On 11 April we launched on Product Hunt with high ambitions. While it wasn't a complete failure, we weren't exactly happy with the results. Some of it was in our hands, but we were also a bit suprised by the actual process and perhaps lack of tranparency.
We started preparing for our launch about a month in advance. We followed detailed checklists from Lenny's Newsletter and Social Growth Labs, and used a Notion template to coordinate all efforts. This included building a full asset library, social media posts for our channels, and content our team could easily share.
That said, not everything went as planned. The new website was only ready the night before launch, and while our Product Hunt page was finished a few days in advance, we missed a key growth lever: launching a "coming soon" page. Many of the top-performing products that day already had followers lined up weeks in advance. We didn’t.
We shared Will across Slack groups, LinkedIn, X, and startup communities. But one-to-many posts didn’t move the needle much. Where we saw real traction was through one-on-one DMs. Personal outreach on LinkedIn, built on years of growing our network, made all the difference.
In the end, Will received nearly 100 upvotes and over 50 thoughtful comments. We heard from people who were genuinely excited about the product and impressed by how personal, intuitive, and useful it felt.
Some of our favourite reactions:
“The output is way better than other AI tools in the market.”
“I’ve tried ghostwriters but hated how impersonal it felt. This sounds refreshingly simple.”
“No dashboards. No stress. Just results.”
Still, not being featured meant we got little organic exposure on the platform itself.
Lesson learned: Give yourself more runway. Build your audience early. Make sure you have a long list of people you can contact. And know that if you're not featured, the chances of breakout success are slim.
But would we do it again? Absolutely. Launching Will sparked valuable conversations, surfaced real user feedback, and reinforced the strength of our community.
For more detailed insights about the launch, have a look at our founder's video in which he explains what went right, what went wrong, and what we found a bit surprising.

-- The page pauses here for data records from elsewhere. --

O 3.047 13.553 35.652
O -2.616 6.921 37.002
O -2.616 16.492 37.002
O 4.144 6.65 37.08
Y 4.313 9.042 37.088
O -4.717 9.841 37.08
Y -4.548 12.233 37.088
O -0.144 3.975 37.213
O -0.144 13.546 37.213
Y 1.927 2.868 37.309
Y 6.356 6.06 37.309
Y -2.505 9.25 37.309
Y 1.927 12.439 37.309
O 3.995 11.334 37.407
O -4.866 14.525 37.407
Y -0.465 6.266 37.531
O -0.294 8.66 37.538
Y -0.465 15.838 37.531
O -0.295 18.231 37.538
O 6.467 8.386 37.616
O -2.394 11.577 37.616
Y -3.761 6.295 38.914
Y -3.761 15.866 38.914
O 0.802 1.756 38.966
O 3.186 8.652 38.972
O 0.802 11.327 38.966
O -5.675 11.842 38.972
Y -1.098 3.1 39.13
O 2.888 3.976 39.079
Y 3.302 6.257 39.137
Y -5.559 9.447 39.137
Y -1.098 12.671 39.13
O 2.888 13.547 39.079
O 1.049 6.632 39.192
O 1.049 16.203 39.192
O 5.494 5.349 39.302
O -1.692 5.365 39.298
O -3.367 8.539 39.302
O -1.692 14.936 39.298
Y 0.966 9.035 39.357
Y -7.895 12.225 39.357
O 6.344 8.574 40.649
O -2.517 11.764 40.649
Y 2.057 2.622 40.733
O 4.335 11.556 40.722
Y 2.057 12.193 40.733
O -4.526 14.747 40.722
O -0.62 8.398 40.877
O -0.62 17.969 40.877
O 0.041 3.717 41.044
Y -0.289 6.057 40.96
Y 4.139 9.251 40.96
Y -4.722 12.441 40.96
O 0.041 13.288 41.044
Y -0.289 15.628 40.96
Y 6.225 6.307 41.185
O 3.946 6.943 41.196
Y -2.636 9.497 41.185
O -4.915 10.134 41.196
O 1.936 9.925 41.27
O -6.925 13.115 41.27
Y -1.56 3.07 42.556
O 2.799 3.615 42.608
O 1.14 6.753 42.604
Y -1.56 12.641 42.556
O 2.799 13.186 42.608
O 1.14 16.324 42.604
O -1.632 5.511 42.725
Y -3.873 5.866 42.749
O -1.632 15.082 42.725
Y -3.873 15.437 42.749
O 5.395 4.95 42.82
O -3.466 8.14 42.82
Y 0.507 9.036 42.775
Y -8.354 12.226 42.775
O 7.479 7.162 42.927
O -1.382 10.352 42.927
Y 3.213 5.813 42.956
Y -5.648 9.004 42.956
O 5.072 9.833 42.967
O -3.789 13.023 42.967
O -0.241 3.507 44.302
O 1.802 10.189 44.307
O -0.241 13.078 44.302
O -7.059 13.38 44.307
Y -0.098 5.906 44.4
Y -0.098 15.477 44.4
O 4.327 7.147 44.523
O -4.534 10.338 44.523
Y 1.948 2.912 44.666
Y 6.417 6.016 44.713
O -0.403 8.161 44.699
Y -2.444 9.206 44.713
Y 1.948 12.483 44.666
O -0.403 17.732 44.699
O 4.168 11.868 44.816
O -4.693 15.058 44.816
Y 3.997 9.454 44.944
Y -4.864 12.644 44.944
O 2.061 5.25 44.985
O 2.061 14.821 44.985
O 7.453 7.3 46.103
Y 0.719 9.653 46.123
O -1.408 10.49 46.103
Y -8.142 12.843 46.123
O -1.257 5.457 46.2
O -1.257 15.028 46.2
Y -1.091 3.058 46.261
O 5.11 4.875 46.28
Y 3.386 6.339 46.256
O -3.751 8.065 46.28
Y -5.475 9.529 46.256
Y -1.091 12.629 46.261
Y -3.309 5.827 46.431
O 5.534 9.978 46.395
O -3.327 13.168 46.395
Y -3.309 15.397 46.431
O 2.549 8.357 46.457
O -6.312 11.547 46.457
O 1.015 2.259 46.551
O 1.015 11.83 46.551

Relaxed structures from a DFT study of gaseous CuCp; name: (cyclopentadienyl)copper

They can include metastable forms and fragments. An ion may have rearranged or come apart. Learned potentials proposed many of the starting structures.

The cation of CuCp (5 C, 1 Cu and 5 H atoms, charge +1, doublet), relaxed in ωB97X-D3(BJ):
11
pbc="F F F"
Cu -1.312 1.029 -0.424
C 0.696 0.854 0.534
C -0.245 -0.086 1.192
C -0.664 -1.018 0.249
C -0.014 -0.693 -0.991
C 0.826 0.475 -0.789
H 1.208 1.668 1.029
H -0.521 -0.056 2.237
H -1.324 -1.857 0.417
H -0.113 -1.242 -1.919
H 1.463 0.927 -1.535
Ga 2.775 8.644 10.489
Ga 8.644 8.729 10.49
As 1.364 1.434 11.911
As 1.384 7.17 11.924
As 4.175 10.08 11.932
As 7.362 1.399 11.972
As 10.063 4.232 11.992
As 4.105 4.301 12.025
As 7.29 7.262 11.989
As 9.987 10.191 11.983
Ga 2.763 -0.12 13.184
In 11.577 8.607 13.313
In 5.812 2.886 13.45
Ga 8.641 5.716 13.353
Ga 8.693 -0.028 13.488
In -0.186 2.813 13.531
Ga 2.679 5.74 13.472
In 5.729 8.692 13.556
As 4.154 1.264 14.646
As 1.243 10.306 14.556
As 10.043 7.085 14.782
As 7.309 4.418 14.985
As 3.987 7.238 14.954
As 7.398 10.204 14.967
As 10.069 1.401 15.084
As 1.379 4.263 15.072
Ga 2.545 8.918 16.044
Ga 2.89 2.626 16.228
In 5.73 -0.022 16.322
Ga 8.904 8.656 16.273
In -0.255 11.43 16.408
Ga 8.684 2.983 16.472
In 5.517 5.727 16.498
In 11.52 5.734 16.476
As 0.697 7.969 17.425
As 6.99 7.669 17.47
As 3.593 10.638 17.48
As 1.931 0.675 17.626
H 8.454 0.384 17.737
As 4.575 3.558 17.673
As 7.351 1.422 17.814
As 10.64 9.472 17.898
As 10.006 4.479 18.241
H 1.214 7.813 18.837
Al 3.056 3.939 19.423
O 1.436 4.629 19.738
O 9.566 -0.277 19.754
O 6.872 5.843 19.796
O 0.023 1.904 19.876
Al -0.128 3.704 19.86
Al 6.927 7.826 19.929
Al 1.612 1.009 20.05
Al 8.627 5.689 19.96
F 4.252 9.315 20.084
O 6.903 9.603 20.073
O 4.466 0.28 20.249
Al 7.441 1.7 20.296
O 2.788 2.408 20.431
O 8.773 7.458 20.401
Al 10.406 1.013 20.479
O 9.135 2.303 20.513
Al 8.261 10.654 20.523
O 3.847 5.129 20.556
Al 5.456 10.649 20.624
O 6.03 2.732 20.731
Al 4.462 1.854 20.824
Al 5.497 5.72 20.902
O 7.06 0.123 20.978
Al 2.149 5.81 21.043
O 1.156 -0.166 21.222
O 5.569 7.461 21.164
O 2.632 7.481 21.384
O 11.179 3.804 21.583
O 8.766 4.936 21.586
O 0.387 6.361 21.584
Al 9.839 8.224 21.662
Al 4.154 8.423 21.819
O -0.311 8.874 21.826
O 9.092 9.838 21.874
Al 9.343 3.296 22.006
O 4.848 10.078 22.209
O 10.537 0.731 22.257
Al 0.654 10.385 22.346
O 6.26 5.076 22.407
Al 1.1 7.837 22.362
O 4.338 2.62 22.514

Relaxed structures from a DFT study of N on O's site in a stack of amorphous Al2O3 between Ru(0001) electrodes

They can include metastable forms and reference structures, such as a clean host or a free molecule. Learned potentials proposed many of the starting structures, and made any amorphous part.

A periodic cell (Al56NO83Ru75), relaxed in r2SCAN:
215
Lattice="9.7515 0 0 0.3751 9.7442 0 0.039 -0.5959 27.3026" pbc="T T T"
Ru 3.435 0.406 0.037
Ru 8.672 1.702 0.029
Ru 4.109 2.951 0.037
Ru 9.443 4.255 0.02
Ru 4.862 5.55 0.011
Ru 0.43 6.84 0.044
Ru 3.043 7.552 0.012
Ru 8.306 8.88 0.001
Ru 6.053 1.032 0.077
Ru 1.531 2.352 0.06
Ru 2.238 4.987 0.069
Ru 5.623 8.206 0.061
Ru 6.42 5.168 2.041
Ru 4.911 -0.043 2.093
Ru 7.552 0.601 2.087
Ru 0.406 1.247 2.088
Ru 3.041 1.916 2.139
Ru 5.651 2.576 2.104
Ru 8.284 3.202 2.068
Ru 3.783 4.491 2.114
Ru 9.04 5.805 2.092
Ru 1.912 6.467 2.092
Ru 4.522 7.085 2.087
Ru 7.175 7.754 2.068
Ru 9.794 8.397 2.079
Ru 2.659 9.062 2.06
Ru 1.136 3.845 2.152
Ru 3.421 0.399 4.239
Ru 6.053 1.056 4.24
Ru 8.677 1.692 4.227
Ru 6.795 3.652 4.206
Ru 9.411 4.298 4.245
Ru 4.931 5.597 4.224
Ru 7.542 6.251 4.241
Ru 0.403 6.899 4.242
Ru 3.05 7.563 4.215
Ru 5.671 8.191 4.213
Ru 8.308 8.84 4.223
Ru 1.184 9.485 4.227
Ru 1.554 2.333 4.271
Ru 4.178 2.992 4.25
Ru 2.304 4.939 4.252
Ru 7.55 0.61 6.329
Ru 6.435 5.163 6.346
Ru 4.925 -0.029 6.366
Ru 0.42 1.256 6.412
Ru 3.067 1.915 6.44
Ru 5.707 2.53 6.385
Ru 8.32 3.205 6.382
Ru 1.164 3.861 6.402
Ru 3.809 4.512 6.39
Ru 9.064 5.813 6.369
Ru 1.924 6.473 6.352
Ru 4.554 7.098 6.383
Ru 7.174 7.764 6.411
Ru 9.801 8.416 6.398
Ru 2.687 9.07 6.389
Ru 6.786 3.673 8.392
Ru 2.333 4.964 8.425
Ru 4.947 5.633 8.416
Ru 7.581 6.26 8.437
Ru 0.428 6.922 8.444
Ru 3.025 7.516 8.416
Ru 1.241 9.462 8.438
Ru 3.413 0.384 8.473
Ru 8.735 1.717 8.519
Ru 1.575 2.327 8.477
Ru 4.251 3.021 8.468
Ru 9.423 4.33 8.468
Ru 5.631 8.168 8.465
Ru 8.373 8.803 8.53
Ru 6.075 1.023 8.596
N 7.711 0.588 9.795
O 4.753 -0.111 9.955
O 6.056 3.41 10.211
Al 9.52 2.443 10.749
Al 2.66 4.032 10.68
Al 7.651 7.09 10.828
O 1.562 2.534 10.998
O 8.83 4.105 11.101
Al 7 4.327 11.339
O 7.012 8.562 11.537
O 6.422 5.986 11.649
Al 5.098 -0.151 11.715
Al 7.703 0.31 11.8
O 3.932 3.628 11.917
O 1.779 5.019 11.972
O 8.942 6.653 12.143
O 9.057 1.503 12.171
Al 9.8 5.116 12.194
O 6.204 1.139 12.288
Al 2.241 1.779 12.428
O 3.823 1.029 12.467
Al 5.214 2.568 12.768
O 4.721 8.391 12.823
O 6.806 3.542 12.901
Al 5.569 6.808 12.99
O 1.511 0.324 13.141
O 8.834 9.132 13.239
Al 3.012 4.537 13.257
O 4.163 5.915 13.514
Al 8.606 7.49 13.709
Al 3.501 9.417 13.695
Al 9.583 0.594 13.816
O 2.259 2.884 13.776
O 9.367 4.391 13.788
Al 7.966 3.313 14.235
O 6.911 7.121 14.217
O 4.759 3.145 14.43
O 8.422 1.666 14.841
O 2.23 5.184 14.771
O 9.896 6.944 14.851
O 3.031 8.152 14.98
Al 0.519 5.172 15.134
O 3.573 0.688 15.18
Al 3.234 2.472 15.24
Al 3.5 6.361 15.219
O 0.373 -0.125 15.465
O 7.201 4.074 15.624
Al 5.42 4.139 15.904
O 5.137 5.941 15.862
Al 6.528 7.29 15.989
Al 1.154 7.914 15.995
Al 7.678 0.702 16.326
O 7.828 8.655 16.347
O 1.796 2.304 16.407
Al 3.739 9.177 16.384
O 3.866 3.535 16.622
O 9.641 4.704 16.614
Al 0.784 0.971 16.782

Relaxed structures from a DFT study of a neutral P atom on Si's site in H-covered Si(001)-2×1, strained by +3.0% in its plane

They can include metastable forms and reference structures, such as a clean host or a free molecule. Learned potentials proposed many of the starting structures, and made any amorphous part.

A slab (H48PSi223, net moment 1 μB), relaxed in r2SCAN+rVV10 with the first 64 atoms held:
272
Lattice="15.836 0 0 0 15.836 0 0 0 32.5" pbc="T T F"
H 1.154 1.98 6
H 2.805 1.98 6
H 5.113 1.98 6
H 6.764 1.98 6
H 9.072 1.98 6
H 10.723 1.98 6
H 13.031 1.98 6
H 14.682 1.98 6
H 1.154 5.939 6
H 2.805 5.939 6
H 5.113 5.939 6
H 6.764 5.939 6
H 9.072 5.939 6
H 10.723 5.939 6
H 13.031 5.939 6
H 14.682 5.939 6
H 1.154 9.898 6
H 2.805 9.898 6
H 5.113 9.898 6
H 6.764 9.898 6
H 9.072 9.898 6
H 10.723 9.898 6
H 13.031 9.898 6
H 14.682 9.898 6
H 1.154 13.857 6
H 2.805 13.857 6
H 5.113 13.857 6
H 6.764 13.857 6
H 9.072 13.857 6
H 10.723 13.857 6
H 13.031 13.857 6
H 14.682 13.857 6
Si 0 1.98 6.942
Si 3.959 1.98 6.942
Si 7.918 1.98 6.942
Si 11.877 1.98 6.942
Si 0 5.939 6.942
Si 3.959 5.939 6.942
Si 7.918 5.939 6.942
Si 11.877 5.939 6.942
Si 0 9.898 6.942
Si 3.959 9.898 6.942
Si 7.918 9.898 6.942
Si 11.877 9.898 6.942
Si 0 13.857 6.942
Si 3.959 13.857 6.942
Si 7.918 13.857 6.942
Si 11.877 13.857 6.942
Si 0 0 8.273
Si 3.959 0 8.273
Si 7.918 0 8.273
Si 11.877 0 8.273
Si 0 3.959 8.273
Si 3.959 3.959 8.273
Si 7.918 3.959 8.273
Si 11.877 3.959 8.273
Si 0 7.918 8.273
Si 3.959 7.918 8.273
Si 7.918 7.918 8.273
Si 11.877 7.918 8.273
Si 0 11.877 8.273
Si 3.959 11.877 8.273
Si 7.918 11.877 8.273
Si 11.877 11.877 8.273
Si 1.98 0 9.597
Si 5.939 0 9.604
Si 9.897 0 9.597
Si 13.857 0 9.604
Si 1.98 3.959 9.597
Si 5.938 3.959 9.604
Si 9.897 3.959 9.597
Si 13.857 3.959 9.604
Si 1.979 7.918 9.597
Si 5.939 7.918 9.604
Si 9.898 7.918 9.597
Si 13.857 7.918 9.604
Si 1.979 11.877 9.597
Si 5.938 11.877 9.604
Si 9.898 11.877 9.597
Si 13.857 11.877 9.604
Si 1.98 1.98 10.921
Si 5.938 1.979 10.935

The "Coming Soon" page miss is one of the most common and painful. I've seen it cost launches hundreds of upvotes in the first hour. The difference between a launch with 200 followers waiting on day one vs. zero is enormous because PH's algorithm weights velocity heavily in the first 30 minutes, and that early momentum is almost impossible to recover from if you start behind.
One thing that rarely gets mentioned: your first comment matters almost as much as your headline. I treat the maker's first comment as a second pitch; it's where you show the why, the personal story, and the problem you actually lived through. People upvote humans, not products.
One silver lining of a mixed launch is the data you now have. You know your audience, your conversion from PH traffic to signups, and what messaging resonated. Most first-time launchers don't think about relaunch, but PH allows it, and a second launch with everything dialed in often outperforms the first.